WHY SO SERIOUS SON!?
#4
yea your right it is a rise up against type song, and i like the idea of repeating on and on
oh and thanks for the comments
#5
Quote by Greg_23
The poison breads the fuel that’s hidden inside,
As the fire burns in our eyes,
The people they don’t know what to think,
No voice for freedom to speak,

Bread: # verb: cover with bread crumbs. Are you sure you mean 'breads'? Not 'breeds'? I like how you start this off with some imagery in the first two lines, but then you make it as bland as possible in the third line. Last line of the stanza is way overdone in this type of songs.

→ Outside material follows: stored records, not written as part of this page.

PET-MAD-S 1.6 (machine-learned potential) predicts that ordered Ba₂CuSb₁.₅P₀.₅ in Cm, No. 8 has a bulk modulus of 35 GPa.
DFT-PBEsol predicts that HfInSn in Cmcm, No. 63 has a bulk modulus of 96 GPa.
DFT-HSE06 gives TaVCN in P3̄m1, No. 164 a bulk modulus of 323 GPa.
DFT-PBEsol gives Mg2Zn3CdSe4Te2 in Cm a bulk modulus of 49 GPa.
DFT-PBEsol gives Cd₃HgZn₂Te₆ in P3m1, No. 156 a bulk modulus of 43 GPa.
MACE-MPA-0 (machine-learned potential) predicts that Cs₂MgC₂O₆ in R3̄m, No. 166 has a bulk modulus of 22 GPa.
BEEF-vdW predicts that BeMgZn₂Te₄ in P4̄2m, No. 111 has a bulk modulus of 42 GPa.
PET-OMAD-S+D3(BJ) (machine-learned potential) gives Zn₃ScAlS₆ in R3m, No. 160 a bulk modulus of 76 GPa.
B3PW91 predicts that cubic perovskite barium metasilicate in Pm3̄m, No. 221 has a bulk modulus of 205 GPa.
DFT-HSE06 gives PdNiAuIn in Pmmm, No. 47 a bulk modulus of 152 GPa.
PET-OMat-S (machine-learned potential) predicts that Hg₅Zn₂Te₇ in I4̄m2, No. 119 has a bulk modulus of 35 GPa.
DFT-r2SCAN predicts that cadmium diarsenide (CdAs₂) in I4₁22, No. 98 has a bulk modulus of 45 GPa.
BEEF-vdW gives cubic antiperovskite Sr3SiO in Pm-3m a bulk modulus of 46 GPa.
MACE-MPA-0 (machine-learned potential) predicts that ordered Cs₂CdSe₀.₅S₁.₅ in Cm, No. 8 has a bulk modulus of 19 GPa.
PET-MAD-S 1.6+D3(BJ) (machine-learned potential) predicts that Rb₂Na₂HgP₂ in R3̄m, No. 166 has a bulk modulus of 19 GPa.
SevenNet-0 (machine-learned potential) predicts that SrMgAu₂Sn₂ in P3̄m1, No. 164 has a bulk modulus of 51 GPa.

A senseless battle begins today,
A glimpse of hope shot away,

And the clock ticks on today,
And the clock ticks on today,

not much to say here, sounds a bit angsty too me. Can't say i like this, but i did not particularly dislike this either. it's okay i guess

And when the days done,
When all the peace has come,
But we look and wonder,
Was it all a dream or myth?

Was it to good to be true?
Was it to good to break the grip?
Or will last the test of time?
and Fight through the senseless crimes?
But once we find where the freedom lies,
One will find what the truth hides,

overused images, it's been done.

And the clock ticks on and on,
And the clock ticks on and on,

What happened to the days where freedom ran wild?
And at what cost to society?
We wish we could say no war would take the news,
No politicians would force there views,
But in the end man will pay its do’s,

so angsty. 'where freedom ran wild'. seriously, you have no idea how much freedom you have. anyway, i guess this stanza would work for the type of song you're going for, but as far as literary quality goes here, it was below average.

And the clock ticks on today,
And the clock ticks on today,

And the clock counties to tick on,




i'm in a really bad mood, so excuse me if i've been harsh. I did not like this, but I dont like this type of songs in general anyway. thanks for your crit on mine.